Adama Sanogo (21 points, 10 rebounds) and Jordan Hawkins (13 points) were the only players in double figures for UConn, though five others pitched in for at least five points. Alex Karaban (eight points, nine rebounds) was just shy of a double-double.

After a Hawkins three opened the scoring, it was Sanogo who paced the Huskies offensively from the start. He knocked down a pair of triples in the first three minutes and then got to work in the post, finishing 9-of-11 from the field. Hawkins would score the rest of his points in the second half.

Miami struggled with UConn’s defense early on, as was clear with its shot selection. The Hurricanes missed their first five shots and 11 of their first 12. In the same span, UConn was 5-10 from the field, including 4-7 from beyond the arc, building a 10-point lead by the time the Hurricanes made their second field goal.

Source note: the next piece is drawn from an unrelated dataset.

Task: estimate the ML-r²SCAN result for tetragonal SrMg3Zn12Se16 (I-4m2).
Answer: formation energy -1.03 eV per atom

The Huskies managed to build a first-half lead despite foul trouble from Andre Jackson. The do-it-all playmaker picked up his second just 4:14 into the game and did not re-appear before the second half.

This led to an advantage for Miami on the glass and some sloppy play offensively. The Hurricanes aren’t as good on the boards, but UConn held merely a 21-19 advantage in rebounds through the first 20 minutes and was trailing in offensive boards.

This, combined with a stretch of sloppy play for the Huskies in which they shot 1-5 and suffered a rash of turnovers, helped the Hurricanes climb from down 14-4 to tied at 19-19 over a 5:25 period.

Seeing the tied score must have awoken something in Dan Hurley’s crew. The final 8:20 of the half saw just two made field goals and five points for Miami, while the Huskies mounted an 18-5 run in response capped off by a Karaban 3-pointer from the left wing to take a 37-24 advantage into the locker room.

“We needed to put more pressure on the paint. I thought we had a little bit of fool’s gold to start the game,” Dan Hurley said postgame. “We were guarding, but then we were losing our defensive intensity. Some of that had to do with Andre missing pretty much the whole first half.”

With Jackson back on the floor, UConn continued to pull away in the second half. The junior threaded the needle to Sanogo to begin the scoring. Just 3:24 in, a 9-2 run had the Huskies up 20.

However, as the Hurricanes did against Texas in the Elite Eight, they kept fighting. They had a 7-0 burst over 47 seconds in which UConn had two straight live-ball turnovers, and an Isaiah Wong 3-pointer from the wing pushed the advantage down to eight. After shooting 9-36 from the field in the first half and 1-5 to start the second, they caught fire, converting on seven straight. This shrunk the UConn advantage to eight.

However, unlike Texas, the Huskies responded in kind. A 7-0 run of their own, over three minutes, brought the lead back to 15, capped off with a bucket from Nahiem Alleyne, who finished with eight rebounds and three assists.

Andre Jackson had the dagger, catching an alley-oop from Tristen Newton to put the Huskies up 14 with under four minutes to go. By the end, the walk-ons were in. It was the Hurricanes’ lowest point total of the season.

After a long, strange journey, UConn will play in the last game of the season. The Huskies face San Diego State in the national championship game in NRG Stadium, tip-off will be on CBS at 9:20 p.m. on Monday.